Sometimes journalists further multiply their errors when publishing corrections:
(1) Despite the claim of “Boston College law lecturer Elliot Hamilton”, the land of Israel was called Palestine long before Jesus. Herodotus wrote of it way back back in the 5th century BCE (calling it Palaistine.) I can think of many other Greek and Roman writers who called it Palestine: Pliny the Elder, Aristotle, Pausanias, and Ovid, to name a few. Yes, like it or not, Jesus lived in first century Palestine. [Yes, the word originally applied more to the coastal area where the Philistines had first settled. But it wasn’t that long until it got applied further inland as well.]
(2) Obviously, it is an equivocation fallacy to casually confuse the modern day denotations and connotations of the word Palestinian with related words of Jesus day.

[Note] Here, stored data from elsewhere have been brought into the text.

# Properties predicted by machine learning for known or invented materials (not calculations)

ML-DFT (r2SCAN) run on Sr2TiSnO6 (space group C2/m), (20-1) surface, from the bulk band edges finished: ionization potential = 5.3 eV
ML-r2SCAN+U run on PrVCoO4 (101) (space group #142), from the bulk band edges (remark: 4f levels left out) finished: ionization potential = 3.5 eV
ML-r2SCAN+rVV10 run on In4Ga2GeSb2Te6 (space group P21/c), (001) surface, from the bulk band edges finished: ionization potential = 5.0 eV
ML-DFT (r2SCAN) run on Ca4ZrO6 (space group R-3c), (10-11) surface, from the bulk band edges finished: ionization potential = 4.9 eV
ML-hybrid DFT (HSE06) run on NaSnP (110) (space group #124), from the bulk band edges finished: ionization potential = 3.8 eV
ML-r2SCAN+rVV10 run on BaNa3Li4As3 (space group Cc), (21-1) surface, from the bulk band edges finished: ionization potential = 2.9 eV
ML-r2SCAN+rVV10 run on P2Se3 (021) (space group #14), from the bulk band edges finished: ionization potential = 5.7 eV
ML-DFT (r2SCAN) run on LiGa2TaN4 (010) (space group #7), from the bulk band edges finished: ionization potential = 5.6 eV
ML-r2SCAN+rVV10 run on K3Sb (space group Pm-3m), (211) surface, from the bulk band edges finished: ionization potential = 2.3 eV
ML-DFT (r2SCAN) run on KInS2 (001) (space group #140), from the bulk band edges finished: ionization potential = 4.4 eV
ML-hybrid DFT (HSE06) run on Si3Ni10Ge2O20 (-111) (space group #2), from the bulk band edges finished: ionization potential = 7.1 eV
ML-hybrid DFT (HSE06) run on K3Ag3Sb2 (011) (space group #66), from the bulk band edges finished: ionization potential = 3.6 eV
ML-hybrid DFT (HSE06) run on C12H10Cl3N2Sb (100) (space group #2), from the bulk band edges finished: ionization potential = 6.2 eV
ML-r2SCAN+rVV10 run on ordered Zn0.75Hg0.25Te (111) (space group #215), from the bulk band edges finished: ionization potential = 5.3 eV
ML-DFT (r2SCAN) run on Y11FeF36 (010) (space group #1), from the bulk band edges finished: ionization potential = 8.9 eV
ML-DFT (r2SCAN) run on AgBiSnTe3 (space group P21/m), (100) surface, from the bulk band edges finished: ionization potential = 4.7 eV
ML-r2SCAN+U run on Fr3MnF7 (110) (space group #127), from the bulk band edges finished: ionization potential = 5.9 eV
ML-hybrid DFT (HSE06) run on BaMo2O6 (001) (space group #12), from the bulk band edges finished: ionization potential = 2.8 eV
ML-hybrid DFT (HSE06) run on Ba2CuAgAs2 (11-24) (space group #187), from the bulk band edges finished: ionization potential = 3.0 eV
ML-hybrid DFT (HSE06) run on RbSbClF3 (space group I-42m), (101) surface, from the bulk band edges finished: ionization potential = 7.0 eV
ML-r2SCAN+rVV10 run on SnTeS3 (012) (space group #14), from the bulk band edges finished: ionization potential = 5.3 eV
ML-r2SCAN+rVV10 run on Cs6SnS4 (10-10) (space group #186), from the bulk band edges finished: ionization potential = 1.9 eV
ML-DFT (r2SCAN) run on Li2MnGaN4 (space group I-4), (102) surface, from the bulk band edges finished: ionization potential = 5.0 eV
ML-r2SCAN+rVV10 run on K3Nb2Br9 (0001) (space group #194), from the bulk band edges finished: ionization potential = 4.7 eV
ML-hybrid DFT (HSE06) run on GdCu3O3 (110) (space group #56), from the bulk band edges finished: ionization potential = 5.3 eV
ML-hybrid DFT (HSE06) run on BaMn2Sb2 (101) (space group #139), from the bulk band edges finished: ionization potential = 4.5 eV
ML-hybrid DFT (HSE06) run on SnBi2F8 (001) (space group #12), from the bulk band edges finished: ionization potential = 7.2 eV
ML-hybrid DFT (HSE06) run on Mg2ZnCdS4 (102) (space group #121), from the bulk band edges finished: ionization potential = 7.0 eV
ML-DFT (r2SCAN) run on Nd2Ti2O7 (110) (space group #12), from the bulk band edges (remark: 4f levels left out) finished: ionization potential = 6.7 eV
ML-DFT (r2SCAN) run on RbKIrF6 (space group P312), (11-20) surface, from the bulk band edges finished: ionization potential = 6.0 eV
ML-hybrid DFT (HSE06) run on Mg2BN2Br (010) (space group #15), from the bulk band edges finished: ionization potential = 6.2 eV
ML-hybrid DFT (HSE06) run on ordered CaTe0.5S0.5 (02-21) (space group #166), from the bulk band edges finished: ionization potential = 4.8 eV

(3) Obviously, Palestinian is NOT a synonym for Muslim. Indeed, there are many thousands of Christian Palestinians.
(4) Blue eyes are probably more common in Israel today because of admixtures explained in the Diaspora–and in conversions to Judaisms–but it is important to keep in mind that there was already some degree of such admixture at the time of Jesus due to the captivities and the resettlement of various peoples by the conquerors. (Blonde hair is also not all that unusual among Jewish people today. To a degree, it is a neotony feature.)
(5) As for the amazing claim that Jesus “had the complexion of a Middle Eastern man”, young people have a very appropriate and exasperated response for that: “Duh!!!”